Isaac faces a masked interrogator who accuses him of having dealings with the Mossad (he doesn’t) and his wife penning propaganda for the decadent west (she dabbled in some travel writing.) The back and forth continues. You will confess! I will not! They torture him mentally, then physically, then, finally, he’s able to get out by liquidating his assets and donating them to the cause.

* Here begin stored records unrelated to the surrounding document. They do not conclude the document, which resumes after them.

Calculated properties

HSE06 gives the Ta-Ru compound Ta₅Ru₃ (space group P4/mmm, no. 123) (remark: doubtful: the cell isn't fully relaxed) a density of states within about 0.4 eV of the Fermi level of 0.840 states/eV per atom.
rVV10 predicts that a neutral W vacancy (site 1 of 4) in TaW4S9Te (space group R3m) (45-atom cell) has a density of states within about 0.4 eV of the Fermi level of 0.196 states/eV per atom.
PBEsol predicts that a substitutional Ag impurity at the Ti site (Ag_Ti) (site 3 of 3) in tantalum titanium carbide (Ta₄Ti₃C₇) (space group R3m, no. 160) (16.7% Ag) has a density of states within about 0.4 eV of the Fermi level of 0.300 states/eV per atom.
r2SCAN predicts that a substitutional In impurity at the Si site (In_Si) in ThSiSe (space group I4/mmm, no. 139) (1 in 10) (remark: doubtful) has a density of states within about 0.4 eV of the Fermi level of 0.256 states/eV per atom.
HSE06 gives a neutral native Ba interstitial (Baᵢ) in Ba-Rh-Pd-Ga compound BaRhPd₂Ga₄ (space group R3̄m, no. 166) (32-atom cell) a density of states within about 0.4 eV of the Fermi level of 0.319 states/eV per atom.
HSE06 gives a substitutional Si impurity at the Ga site (Si_Ga) in Ca-Ag-In-Ga compound Ca₄Ag₂InGa (space group R3̄m, no. 166) (1 in 4) a density of states within about 0.4 eV of the Fermi level of 0.494 states/eV per atom.
r2SCAN gives a substitutional Ta impurity at the Zr site (Ta_Zr) in hafnium zirconium titanium silicide (HfZr₂TiSi₈) (space group Amm2, no. 38) (1 in 8) a density of states within about 0.4 eV of the Fermi level of 0.282 states/eV per atom.
r2SCAN gives Hf₄Zr₂CN₅ (space group C2/m, no. 12) a density of states within about 0.4 eV of the Fermi level of 0.258 states/eV per atom.
BEEF-vdW predicts that a neutral Ag vacancy defect (Vac_Ag) (6-fold site) in Ag-In compound Ag₇In₆ (space group R3̄m, no. 166) (26-atom cell) (remark: doubtful) has a density of states within about 0.4 eV of the Fermi level of 0.376 states/eV per atom.
r2SCAN+SOC predicts that a substitutional La impurity at the Sr site (La_Sr) in strontium rhodium arsenide (SrRhAs) (space group P6₃/mmc, no. 194) (1 in 8) has a density of states within about 0.4 eV of the Fermi level of 0.747 states/eV per atom.
PBEsol predicts that a substitutional Sn impurity at the Ga site (Sn_Ga) (9-fold site) in Hf-Co-Ga compound Hf₃Co₂Ga₄ (space group P6̄, no. 174) (8.33% Sn) has a density of states within about 0.4 eV of the Fermi level of 0.480 states/eV per atom.
r2SCAN+SOC predicts that a neutral Cu vacancy defect (Vac_Cu) in Hf-Rh-Cu compound Hf₄RhCu (space group P4/mmm, no. 123) (24-atom cell) has a density of states within about 0.4 eV of the Fermi level of 0.733 states/eV per atom.
r2SCAN gives molybdenum tungsten oxide (MoW₂O₈) (space group Amm2, no. 38) a density of states within about 0.4 eV of the Fermi level of 0.280 states/eV per atom.
MS0 gives a neutral native Al interstitial (Alᵢ) in La-Ru-Pd-Al compound LaRuPd₂Al₄ (space group R3̄m, no. 166) (32-atom cell) a density of states within about 0.4 eV of the Fermi level of 0.404 states/eV per atom.
LDA+SOC predicts that 1T-NbS₂ (space group P3̄m1, no. 164) has a density of states within about 0.4 eV of the Fermi level of 0.539 states/eV per atom.
HSE12s gives a substitutional Pd impurity at the Ir site (Pd_Ir) (site 1 of 3) in yttrium iridium cobalt silicide (Y₂Ir₄CoSi₃) (space group P4̄m2, no. 115) (1 in 16) a density of states within about 0.4 eV of the Fermi level of 0.409 states/eV per atom, a spin polarisation near the Fermi level of -4.05 %, a net spin moment of the cell of 8.979 μB and a largest spin moment on one atom of 2.294 μB.
MS0 gives Sn substituting for Sb in HfNb2Sb (space group Cmcm) (25% Sn) a density of states within about 0.4 eV of the Fermi level of 0.703 states/eV per atom.
MS1 gives Co substituting for Cu (site 1 of 2) in Ba2YCu4O8 (space group Cmmm) (12.5% Co) a density of states within about 0.4 eV of the Fermi level of 0.214 states/eV per atom, a spin polarisation near the Fermi level of -3.86 %, a net spin moment of the cell of 2.257 μB and a largest spin moment on one atom of 1.791 μB.
r2SCAN predicts that a neutral C-on-N antisite defect (C_N) in Nb₂CN (space group P6̄m2, no. 187) (32-atom cell) has a density of states within about 0.4 eV of the Fermi level of 0.402 states/eV per atom.
MS-PBEl gives a substitutional Ni impurity at the Co site (Ni_Co) in B2 CoAl (space group Pm3̄m, no. 221) (1 in 16) a density of states within about 0.4 eV of the Fermi level of 0.488 states/eV per atom.
PBEsol gives a substitutional Se impurity at the S site (Se_S) in Y₈CTe₃S₃ (space group R3̄m, no. 166) (1 in 6) a density of states within about 0.4 eV of the Fermi level of 0.447 states/eV per atom.
r2SCAN predicts that a neutral H interstitial defect (Hᵢ) in Ir-Al compound IrAl₅ (space group I4/mcm, no. 140) (24-atom cell) has a density of states within about 0.4 eV of the Fermi level of 0.237 states/eV per atom.
LDA predicts that a neutral Rh vacancy in Ca2IrRh3 (space group R-3m) (24-atom cell) (remark: doubtful: the average over energy may be far from the value at the Fermi level itself, and can even change the other way) has a density of states within about 0.4 eV of the Fermi level of 1.032 states/eV per atom.
HSE06 gives YRhAl4Ge2 (space group R-3m) a density of states within about 0.4 eV of the Fermi level of 0.207 states/eV per atom.
HSE12s predicts that ordered Sn₀.₅Ge₀.₄Si₀.₁ (space group Cm, no. 8) has a density of states within about 0.4 eV of the Fermi level of 0.018 states/eV per atom.
r2SCAN+rVV10 predicts that a neutral Co vacancy defect (Vac_Co) in Co-Cu-In compound CoCuIn₂ (space group P4/mmm, no. 123) (32-atom cell) has a density of states within about 0.4 eV of the Fermi level of 0.359 states/eV per atom, a spin polarisation near the Fermi level of -3.89 % and a largest spin moment on one atom of 1.364 μB.
PBEsol predicts that a neutral He interstitial defect (Heᵢ) in titanium tin carbide (Ti₃SnC) (space group Cmcm, no. 63) (30-atom cell) has a density of states within about 0.4 eV of the Fermi level of 0.630 states/eV per atom.
PBEsol gives a neutral Cu vacancy defect (Vac_Cu) (site 2 of 4) in Au-Cu-Sn compound AuCu₇Sn₈ (space group P3̄m1, no. 164) (48-atom cell) a density of states within about 0.4 eV of the Fermi level of 0.340 states/eV per atom.
r2SCAN+rVV10 gives hafnium rhodium nickel boride (Hf₃Rh₃Ni₂B) (space group P6̄2m, no. 189) a density of states within about 0.4 eV of the Fermi level of 0.405 states/eV per atom.
PBEsol gives a neutral Mg-on-Cu antisite defect (Mg_Cu) in Sr-Mg-Cu compound SrMgCu₂ (space group P6₃/mmc, no. 194) (32-atom cell) a density of states within about 0.4 eV of the Fermi level of 0.481 states/eV per atom.
HSE06 gives Al substituting for Co in Y2CoAg (space group P4/mmm) (1 in 8) a density of states within about 0.4 eV of the Fermi level of 0.531 states/eV per atom, a spin polarisation near the Fermi level of 4.03 % and a largest spin moment on one atom of 1.857 μB.
PBEsol gives a substitutional Ge impurity at the In site (Ge_In) in Zr-In-Pb compound Zr₅InPb₃ (space group P6₃/mcm, no. 193) (1 in 4) a density of states within about 0.4 eV of the Fermi level of 0.653 states/eV per atom.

Meanwhile, Farnez has been having trouble with the help. Habibi, as Aghdashloo’s character is called, is maybe letting a little bit of the revolutionary rhetoric get to her. Why does she have to wash toilets while her employer gets to live in luxury? Farnez reminds Habibi that if it weren’t for her hardworking husband, she and her son would still be selling flowers in the street. It’s a pitiful excuse for film-making, all tell-don’t-show. It’s impossible to feel much sympathy for these characters, what with the on-the-nose dialogue and Hayek’s risible accent. The final act of the film tries to put a tiny bit of oomph into the proceedings as Isaac, Farnez and their daughter flee the country, but this comes mostly in the form of absurd McGuffins. There are hidden diamonds; there’s an incriminating letter from the Shah’s wife; there is a lot of running around cut to bombastic music.

Septembers of Shiraz opens with a “based on a true story” card and I do not want to make light of this family’s plight, or the persecution of religious faiths, or any other group, by fundamentalist regimes. But as a movie, it’s flabbergasting to me that someone could sit in an editing bay, watch this in full and think “done”. It’s a story about a guy who gets arrested and, after a little while, gets out. Director Wayne Blair never gets us in the head of any of his characters or creates any kind of depth.

Septembers of Shiraz comes to us at a time of great sabre-rattling against Iran from certain quarters. Its producer is Avi Lerner, whose typical slate includes wretched alpha male action pictures such as The Expendables. I don’t think it is out of line to question why he would choose this as his “prestige picture” to bring to the Toronto international film festival.